Brief Budget Comment

13th November 2018

In Summary 

 Ahead of announcing a series of new spending promises Chancellor Philip Hammond struck an upbeat note flagging forecasts from the Office for Budget Responsibility predicting “sustained real wage growth in each of the next five years". That aside the Chancellor saw it fit to provide a further £2bn for Brexit preparations, after yesterday warning a ‘No Deal Brexit’ would mean a new budget. Next year will also see a five year spending review to set post-Brexit spending priorities. The main recipients of the Chancellor’s ‘end to austerity’ budget have been Defence and Health with major announcements including: 

  • Extra £20.5bn for the NHS over the next five years
  • Extra £1bn in defence spending to boost cyber capabilities

In the run-up to Parliament voting on a Brexit deal and a febrile atmosphere in Parliament, this was certainly one of the more political budgets of the last few years.

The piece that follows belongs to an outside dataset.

[[9.4533, 0.0, 0.0], [0.0, 7.046074, 0.0], [0.0, -3.053299, 20.233088]], "positions": [[2.963712, 3.568672, 15.819783], [1.406356, 1.417891, 16.312314], [2.928402, -0.625927, 17.082683], [1.38394, 4.286004, 17.824255], [2.974032, 2.152963, 18.489908], [1.402752, 0.062411, 19.181053], [2.973746, -2.045046, 19.904349], [1.405544, 5.925715, 0.355755], [2.984282, 3.827936, 1.073673], [1.41262, 1.720122, 1.763022], [2.993653, -0.393044, 2.450818], [1.421231, 4.5004, 3.168558], [3.007455, 2.460843, 3.926005], [1.43035, 0.318254, 4.482077], [1.241877, -1.233761, 15.019423], [1.486836, 3.273162, 13.801457], [9.366454, 1.030725, 13.595065], [1.653701, -1.081358, 12.598585], [9.446006, 3.804378, 11.803684], [1.549482, 1.668394, 11.242924], [9.461361, -0.378631, 10.574462], [1.568439, 4.480304, 9.753536], [9.432119, 2.435874, 9.034307], [1.538505, 0.278372, 8.49605], [-0.074932, 5.21201, 7.746729], [1.46236, 3.116445, 6.777328], [9.370341, 0.847462, 6.491583], [2.897852, 5.184267, 5.233087], [6.116899, 3.572266, 15.818342], [4.557852, 1.419122, 16.310963], [6.081028, -0.622744, 17.077687], [4.534928, 4.285825, 17.825762], [6.122311, 2.152809, 18.489165], [4.554275, 0.061752, 19.186561], [6.122031, -2.045787, 19.897611], [4.55284, 5.923705, 0.366544], [6.128083, 3.820603, 1.073965], [4.561565, 1.719016, 1.778318], [6.132414, -0.397005, 2.445406], [4.561138, 4.499122, 3.212579], [6.144249, 2.450794, 3.930609], [4.583223, 0.301282, 4.503051], [4.391128, -1.225891, 15.022426], [4.633234, 3.286464, 13.807343], [3.065982, 1.038801, 13.601003], [4.805525, -1.079856, 12.603637], [3.136704, 3.810769, 11.800354], [4.697479, 1.672246, 11.255775], [3.144582, -0.377969, 10.565934], [4.702103, 4.480198, 9.771681], [3.116381, 2.432435, 9.058027], [4.69225, 0.293729, 8.511177], [3.18705, 5.196135, 7.71524], [4.68733, 3.11203, 6.785158], [3.062609, 0.832915, 6.499792], [6.195432, 5.201236, 5.221499], [9.266353, 3.567511, 15.818321], [7.706738, 1.420505, 16.313653], [9.231015, -0.623151, 17.072843], [7.685306, 4.286042, 17.824897], [9.275595, 2.15107, 18.486593], [7.703331, 0.059681, 19.185502], [9.275963, -2.044336, 19.892282], [7.703436, 5.92556, 0.358627], [9.287685, 3.821344, 1.067994], [7.710361, 1.717502, 1.761986], [9.300623, -0.395038, 2.432267], [7.714813, 4.49958, 3.170942], [9.316156, 2.451136, 3.91642], [7.74008, 0.310077, 4.450241], [7.540599, -1.229361, 15.019143], [7.791516, 3.279327, 13.810398], [6.221434, 1.044976, 13.612414], [7.953805, -1.092346, 12.586544], [6.282851, 3.803747, 11.811781], [7.854006, 1.674413, 11.260444], [6.288316, -0.376157, 10.58719], [7.864881, 4.468424, 9.775168], [6.260887, 2.429446, 9.047372], [7.836695, 0.312072, 8.550791], [6.321854, 5.200895, 7.787851], [7.788416, 3.091645, 6.152016], [6.210686, 0.842986, 6.498034], [9.262013, 5.190681, 5.184059], [7.79337, -0.729329, 6.50307]]}}, {"cell": "Σ5(210) tilt boundary with one C", "site": "interstitial, 6 neighbours at 2.07–2.19 Å and the next at 3.45", "energy_from_the_grain_eV": -2.595, "k_mesh": [4, 5, 2], "energy_eV": -417512.05227782234, "stress_GPa": [[1.5058, 0.1249, -0.4591], [0.1249, 1.8176, 0.0896], [-0.4591, 0.0896, -1.612]], "total_site_moment_bohr_magnetons": 0.0, "start_made_by": "relaxation in the learned potential PET-OMat", "start_angstrom": {"symbols": ["Mo", "Mo", "Mo", "Mo", "Mo", "Mo", "Mo", "Mo", "Mo", "Mo", "Mo", "Mo", "Mo", "Mo", "Mo", "Mo", "Mo", "Mo", "Mo", "Mo", "Mo", "Mo", "Mo", "Mo", "Mo", "Mo", "Mo", "Mo", "Mo", "Mo", "Mo", "Mo", "Mo", "Mo", "Mo", "Mo", "Mo", "Mo", "Mo", "Mo", "Mo", "Mo", "Mo", "Mo", "Mo", "Mo", "Mo", "Mo", "Mo", "Mo", "Mo", "Mo", "Mo", "Mo", "Mo", "Mo", "Mo", "Mo", "Mo", "Mo", "Mo", "Mo", "Mo", "Mo", "Mo", "Mo", "Mo", "Mo", "Mo", "Mo", "Mo", "Mo", "Mo", "Mo", "Mo", "Mo", "Mo", "Mo", "Mo", "Mo", "Mo", "Mo", "Mo", "Mo", "C"], "cell": [[9.4533, 0.0, 0.0], [0.0, 7.046074, 0.0], [0.0, -3.053299, 20.233088]], "positions": [[2.96689, 3.648851, 15.812969], [1.452833, 1.422993, 16.277212], [2.946418, -0.733609, 17.27705], [1.371922, 4.261873, 17.832809], [2.968937, 2.147764, 18.497123], [1.376872, 0.063006, 19.214842], [2.962022, -2.073268, 19.957436], [1.382752, 5.920075, 0.375565], [2.96765, 3.821409, 1.089082], [1.387521, 1.726188, 1.781966], [2.957772, -0.406686, 2.46636], [1.36258, 4.510739, 3.200674], [2.977, 2.472265, 3.932438], [1.381876, 0.324406, 4.47188], [1.31889, -1.163779, 14.972865], [1.46674, 3.323483, 13.780126], [9.346468, 1.04971, 13.513893], [1.572166, -1.090909, 12.502984], [9.41036, 3.813277, 11.764022], [1.511156, 1.699345, 11.181853], [9.417794, -0.374177, 10.518184], [1.546616, 4.482669, 9.696667], [9.397153, 2.431018, 9.00687], [1.533609, 0.291419, 8.469586], [0.017579, 5.187115, 7.704034], [1.464502, 3.042539, 6.744443], [9.342164, 0.774862, 6.465165], [2.849124, 5.176007, 5.259349], [6.121303, 3.58404, 15.803235], [4.509647, 1.4221, 16.277751], [6.094257, -0.628569, 17.08881], [4.552326, 4.260389, 17.834012], [6.12771, 2.149062, 18.493938], [4.559895, 0.060784, 19.217275], [6.115897, -2.052749, 19.914383], [4.540554, 5.919358, 0.377342], [6.121634, 3.822865, 1.094179], [4.541663, 1.72265, 1.784387], [6.10729, -0.400896, 2.462487], [4.514866, 4.507777, 3.2144], [6.129462, 2.467934, 3.929208], [4.536069, 0.310703, 4.479632], [4.441515, -1.168307, 14.97952], [4.621815, 3.320653, 13.779474], [3.049581, 1.044369, 13.457103], [4.752605, -1.091036, 12.507594], [3.1087, 3.815049, 11.754865], [4.689997, 1.701778, 11.179022], [3.122225, -0.366609, 10.510421], [4.699815, 4.483799, 9.698422], [3.101456, 2.433211, 9.000256], [4.68466, 0.307534, 8.467349], [3.181599, 5.189786, 7.700565], [4.606161, 3.029277, 6.282515], [3.034565, 0.775323, 6.463285], [6.010401, 5.172319, 5.288421], [9.264947, 3.58796, 15.802368], [7.710177, 1.421595, 16.314657], [9.251483, -0.627577, 17.088115], [7.688252, 4.281999, 17.823665], [9.261717, 2.150765, 18.492782], [7.694676, 0.062444, 19.19758], [9.262631, -2.049241, 19.91534], [7.687727, 5.921594, 0.369112], [9.263004, 3.82465, 1.089234], [7.691955, 1.723486, 1.779214], [9.258822, -0.396732, 2.453206], [7.666505, 4.509355, 3.206024], [9.279777, 2.474396, 3.934448], [7.684372, 0.311496, 4.476127], [7.605246, -1.199948, 15.020255], [7.770623, 3.294785, 13.780259], [6.205043, 1.048822, 13.509787], [7.892125, -1.074134, 12.572046], [6.262273, 3.814689, 11.763779], [7.824676, 1.687806, 11.207771], [6.277231, -0.369132, 10.522878], [7.848773, 4.482933, 9.712233], [6.251612, 2.438168, 8.992687], [7.840444, 0.310471, 8.476044], [6.33683, 5.19288, 7.726759], [7.775209, 3.035494, 6.268892], [6.194789, 0.773772, 6.46509], [9.17232, 5.18026, 5.257431], [3.00174, 0.232652, 15.393022]]}, "relaxed_by_dft_angstrom": {"symbols": ["Mo", "Mo", "Mo", "Mo", "Mo", "Mo", "Mo", "Mo", "Mo", "Mo", "Mo", "Mo", "Mo", "Mo", "Mo", "Mo", "Mo", "Mo", "Mo", "Mo", "Mo", "Mo", "Mo", "Mo", "Mo", "Mo", "Mo", "Mo", "Mo", "Mo", "Mo", "Mo", "Mo", "Mo", "Mo", "Mo", "Mo", "Mo", "Mo", "Mo", "Mo", "Mo", "Mo", "Mo", "Mo", "Mo", "Mo", "Mo", "Mo", "Mo", "Mo", "Mo", "Mo", "Mo", "Mo", "Mo", "Mo", "Mo", "Mo", "Mo", "Mo", "Mo", "Mo", "Mo", "Mo", "Mo", "Mo", "Mo", "Mo", "Mo", "Mo", "Mo", "Mo", "Mo", "Mo", "Mo", "Mo", "Mo", "Mo", "Mo", "Mo", "Mo", "Mo", "Mo", "C"], "cell": [[9.4533, 0.0, 0.0], [0.0, 7.046074, 0.0], [0.0, -3.053299, 20.233088]], "positions": [[2.971917, 3.658656, 15.806793], [1.432715, 1.431726, 16.284167], [2.944816, -0.727623, 17.269538], [1.361094, 4.252834, 17.830779], [2.949137, 2.141055, 18.492629], [1.356545, 0.055806, 19.209046], [2.937378, -2.082995, 19.948896], [1.360205, 5.907802, 0.379876], [2.93941, 3.806819, 1.087288], [1.358609, 1.710918, 1.785456], [2.928124, -0.418441, 2.469248], [1.333761, 4.488768, 3.210743], [2.944156, 2.436366, 3.932352], [1.351212, 0.293934, 4.486033], [1.328646, -1.159072, 14.974308], [1.47684, 3.315797, 13.785256], [9.359169, 1.070465, 13.515805], [1.595892, -1.082767, 12.474538], [9.431733, 3.839651, 11.76399], [1.545467, 1.725228, 11.185644], [9.4545, -0.35397, 10.523733], [1.601368, 4.498367, 9.686621], [9.431796, 2.462359, 9.009617], [1.564869, 0.312203, 8.481544], [0.097506, 5.214899, 7.70037], [1.465958, 3.065724, 6.726941], [9.3403, 0.812043, 6.475149], [2.795901, 5.161477, 5.254177], [6.127578, 3.573662, 15.80691], [4.506355, 1.427325, 16.299213], [6.0866, -0.630888, 17.09865], [4.542997, 4.246983, 17.839145], [6.108106, 2.139418, 18.501051], [4.537617, 0.052151, 19.216489], [6.093492, -2.065794, 19.913393], [4.518532, 5.906098, 0.383987], [6.094395, 3.80476, 1.097755], [4.510399, 1.705741, 1.78773], [6.078465, -0.415022, 2.46465], [4.487982, 4.485602, 3.218478], [6.094009, 2.428405, 3.932252], [4.504948, 0.274265, 4.489809], [4.473178, -1.199723, 15.022225], [4.640434, 3.292311, 13.784111], [3.07555, 1.018002, 13.464242], [4.7724, -1.076523, 12.524036], [3.133707, 3.834161, 11.757795], [4.720151, 1.723456, 11.190047], [3.158508, -0.344545, 10.507441], [4.750252, 4.508416, 9.691462], [3.133296, 2.464252, 8.997551], [4.720686, 0.344324, 8.482338], [3.277573, 5.21696, 7.674965], [4.58874, 3.032072, 6.255941], [3.028246, 0.786987, 6.477466], [5.965833, 5.159375, 5.273487], [9.26829, 3.59347, 15.798109], [7.712987, 1.423281, 16.304623], [9.245894, -0.629091, 17.08606], [7.67844, 4.275678, 17.823386], [9.244776, 2.14567, 18.496974], [7.676175, 0.052981, 19.189374], [9.241912, -2.061172, 19.911932], [7.665652, 5.909709, 0.375116], [9.237237, 3.805886, 1.092758], [7.660582, 1.7047, 1.77883], [9.229271, -0.411405, 2.453051], [7.634578, 4.481413, 3.204871], [9.240142, 2.437065, 3.932385], [7.658039, 0.270891, 4.488064], [7.587436, -1.190249, 15.028375], [7.787553, 3.291653, 13.785827], [6.225986, 1.047253, 13.495818], [7.919688, -1.054866, 12.56011], [6.282734, 3.845879, 11.769661], [7.858076, 1.71621, 11.209729], [6.316237, -0.345984, 10.520412], [7.901733, 4.503878, 9.710414], [6.285859, 2.474154, 9.001941], [7.872131, 0.341493, 8.480453], [6.421706, 5.215907, 7.697035], [7.766868, 3.045898, 6.23627], [6.186829, 0.785448, 6.473519], [9.123336, 5.163786, 5.239204], [2.940813, 0.217096, 15.370648]]}}, {"cell": "Σ5(210) tilt boundary with one C", "site": "interstitial, 6 neighbours at 2.07–2.18 Å and the next at 3.47", "energy_from_the_grain_eV": -2.535, "k_mesh": [4, 5, 2], "energy_eV": -417512.0021204425, "stress_GPa": [[1.5155, 0.0966, -0.407], [0.0966, 1.951, 0.6373], [-0.407, 0.6373, -1.3658]], "total_site_moment_bohr_magnetons": 0.0, "start_made_by": "relaxation in the learned potential PET-OMat", "start_angstrom": {"symbols": ["Mo", "Mo", "Mo", "Mo", "Mo", "Mo", "Mo", "Mo", "Mo", "Mo", "Mo", "Mo", "Mo", "Mo", "Mo", "Mo", "Mo", "Mo", "Mo", "Mo", "Mo", "Mo", "Mo", "Mo", "Mo", "Mo", "Mo", "Mo", "Mo", "Mo", "Mo", "Mo", "Mo", "Mo", "Mo", "Mo", "Mo", "Mo", "Mo", "Mo", "Mo", "Mo", "Mo", "Mo", "Mo", "Mo", "Mo", "Mo", "Mo", "Mo", "Mo", "Mo", "Mo", "Mo", "Mo", "Mo", "Mo", "Mo", "Mo", "Mo", "Mo", "Mo", "Mo", "Mo", "Mo", "Mo", "Mo", "Mo",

A range of audiences had clearly been considered as the Chancellor announced:

  • Personal allowances and higher rate threshold raised 
  • New UK digital services tax on revenues of tech giants from 2020
  • Annual Investment Allowance increased from £200,000 to £1m for two years
  • A new 50p coin to commemorate Brexit 

Little of the money made its way to skills and FE however, although the big news is the slashing of apprenticeship fees for SMEs.

 

Employer contribution slashed to 5%

Co-investment model altered 

Just four months after Anne Milton told the AELP conference that we should not expect an announcement on the co-investment model 'anytime soon,' we have a major announcement. The press coverage (including the sector press) so far has focused on what this means for small businesses, but it should also be noted that halving of the employer contribution from 10% to 5% will also apply to levy payers if they exceed their levy allocation, perhaps making this more likely. This follows on from the Chancellor's announcement at Conservative Party Conference that levy paying employers will be able to transfer up to 20% of their levy allocation to another registered employer, doubling the previous maximum. Given the previous indications that there would not be policy change in this area, spanning back to when the levy was first announced, there can be no doubt that this has been an dramatic couple of months in this area. There had been calls from within the sector for apprenticeship training costs to be fully subsidised by the government, but Anne Milton ruled this out just last month at conference, stating that she believed it was important that employers have a 'stake' in the apprenticeship; a compromise seems to have been reached.

'Extra Kit' for Schools

Schools in England will receive a one-off £400 million payment to buy "extra-kit". Declaring that it will help schools to "buy the little extras that they need", the Chancellor's comments will likely do little to appease the the frustrations, let alone help, cash-strapped headteachers who have been campaigning for better funding. The payment averages at £10,000 per primary school and £50,000 per secondary school.